One could argue blogging is a bit like airing your dirty laundry for the world to see. And in a way, it is.
But I like to think that by being open, honest and real — while raising awareness that disordered eating issues are real (and not something that just “poof” come and/or go) — that I might make a difference in some small way.
And your e-mails and comments (good or bad) reinforce what I’m doing each day has meaning. Plus, blogotherapy is working in the sense that I’m now four months chew/spit free?!
While at the beginning I was hesitant about spilling too much about myself, I’ve definitely become more open as my blog has grown and I’ve become more intricately involved in the blogging community.
Today, my Twitter and Facebook accounts both show my blog’s URL and my photo is up there — you might even notice I did some “house cleaning” on the right sidebar. (You can follow me on Twitter if you’d like … I came out of an 8-month Twitter hibernation just yesterday).

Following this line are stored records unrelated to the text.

Formula & Space group & Case & Functional & Result \\
\hline
CaPa2CO4 & R-3m & - & ML-DD-RSH-CAM with spin-orbit coupling & estimated Eg 2.2 eV \\
Zn4SeS3 & P-43m & Zn migration by the interstitial mechanism, charge: 2, path: the easiest & ML-r²SCAN on a learned potential's paths & diffusion barrier 0.6 eV \\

Estimates, from a fitted model

For each compound: ML-estimated forbidden gap [eV]; ML-estimated electronic permittivity
Rb3Sb0.21Bi1.79Br9: 2.48 4.2
KMnFeO4: 1.45 4.3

I realize these moves set me up for people I might not necessarily want knowing about my issues to know about them … but as an advocate, and in the name of transparency … I feel it’s my responsibility to be as honest as I can. And that means putting myself out there, however uncomfortable it might be.

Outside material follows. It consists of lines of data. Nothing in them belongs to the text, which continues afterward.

| crystal | theory | remark | result |
|---|---|---|---|
| a-Si₀.₈₆Ge₀.₁₄ | ML-HSE06 hybrid DFT | a learned potential made the glass | predicted band gap Eg excluding band-tail states 2.03 eV |
| amorphous scandium silicon yttrium oxynitride (Si/(Sc+Si+Y) = 0.3, Y/(Sc+Si+Y) = 0.24, N/(N+O) = 0.07) | ML-r2SCAN meta-GGA | a learned potential made the glass | predicted band gap including tail states 3.74 eV |
| amorphous silicon aluminum oxynitride (Al/(Si+Al) = 0.12, N/(N+O) = 0.09) | ML-r2SCAN meta-GGA | a learned potential made the glass | predicted band gap including tail states 4.41 eV |
| a-Te₀.₄₃As₀.₃₆Se₀.₂₁ | ML-r2SCAN+D3 | a learned potential made the glass | predicted band gap Eg excluding band-tail states 1.15 eV |
| amorphous Si24Se55S21 | ML-HSE06 hybrid DFT | a learned potential made the glass | predicted band gap Eg excluding band-tail states 2.91 eV |
| amorphous Sb74Al21La5 oxynitride with 36% N | ML-r2SCAN meta-GGA | a learned potential made the glass | predicted band gap including tail states 2.05 eV |
| amorphous Ge17Sb10Te73 | ML-r2SCAN+D3 | a learned potential made the glass | predicted band gap Eg excluding band-tail states 0.91 eV |
| a-Al₀.₈₅Si₀.₁Y₀.₀₅O₁.₅₅ | ML-HSE06 hybrid DFT | a learned potential made the glass | predicted band gap including tail states 5.33 eV |
| a-Se₀.₄₄Te₀.₂₂Ge₀.₁₈As₀.₁₆ | ML-r2SCAN+D3 | a learned potential made the glass | predicted band gap Eg excluding band-tail states 1.40 eV |
| amorphous yttrium silicon oxynitride (Si/(Y+Si) = 0.35, N/(N+O) = 0.11) | ML-r2SCAN meta-GGA | a learned potential made the glass | predicted band gap including tail states 3.78 eV |
| a-Si₀.₈₈Mg₀.₀₉Y₀.₀₃O₁.₉ | ML-r2SCAN meta-GGA | a learned potential made the glass | predicted band gap including tail states 4.80 eV |
| a-Ga₀.₄₆Ta₀.₄₅Mg₀.₀₉O₁.₉ | ML-r2SCAN meta-GGA | a learned potential made the glass | predicted band gap including tail states 3.75 eV |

(For example, people here in Michigan didn’t know me heavy (i.e., most of my life) so my “issues” likely would make no sense to them, save for a handful of close friends who know my situation and have been super-supportive.)
Putting myself out there means signing my real name when I write a guest column. It means realizing that when I Google my name or Lissa10279, my Brazen Careerist and Twitter accounts — both of which mention my blog — appear right away … or realizing that if I Google “disordered eater,” I rank #1 …
I don’t necessarily want to be known as a “recovering disordered eater” forever, but I have branded myself this way online, for better or for worse, and it’s something to which I might always be susceptible … but that hopefully I have the tools now to not engage in those behaviors, even when anxiety strikes.
I’m certainly not perfect, and I still struggle with over-exercising and emotional eating on and off … but I am proud of the progress I’ve made thus far, and owe a lot of it to you.
I didn’t like having to come clean in a post, to admit I’d stumbled upon a pebble or two … but I’m too damn honest to not share slip-ups and they make me real. That would be disingenuous to me; it would serve no purpose … We all know recovery from any addiction or ailment is not a straight and narrow path. So I’ve tried to be as “real” as possible.
While I still don’t use names of my friends or family out of respect to them (though I will say “friend,” “sister,” “husband”), I’m out there. And once you start blogging, there’s really no going back.
Fortunately, I’ve had nothing but support from my loved ones, but I know many people who have had to keep anonymity on their blog because they feared anyone discovering them.
Now that I’ll be contributing to WeAreTheRealDeal.com, I realize this opens me up for more criticism … but more importantly, offers more opportunities to get my message out there and get a dialogue going.
I’m really excited about it … and think it will be another positive step for me. Reading others’ opinions and broadening our reach as a collective group to incite and inspire change excites me. With varying opinions and various backgrounds, it’s going to be an interesting experiment … but one that could be life-changing.
And it’s something to which I’m thrilled to sign my name.
How about you? Do you blog anonymously? Are you comfortable with social media platforms or are you concerned about the risks being involved in them entails?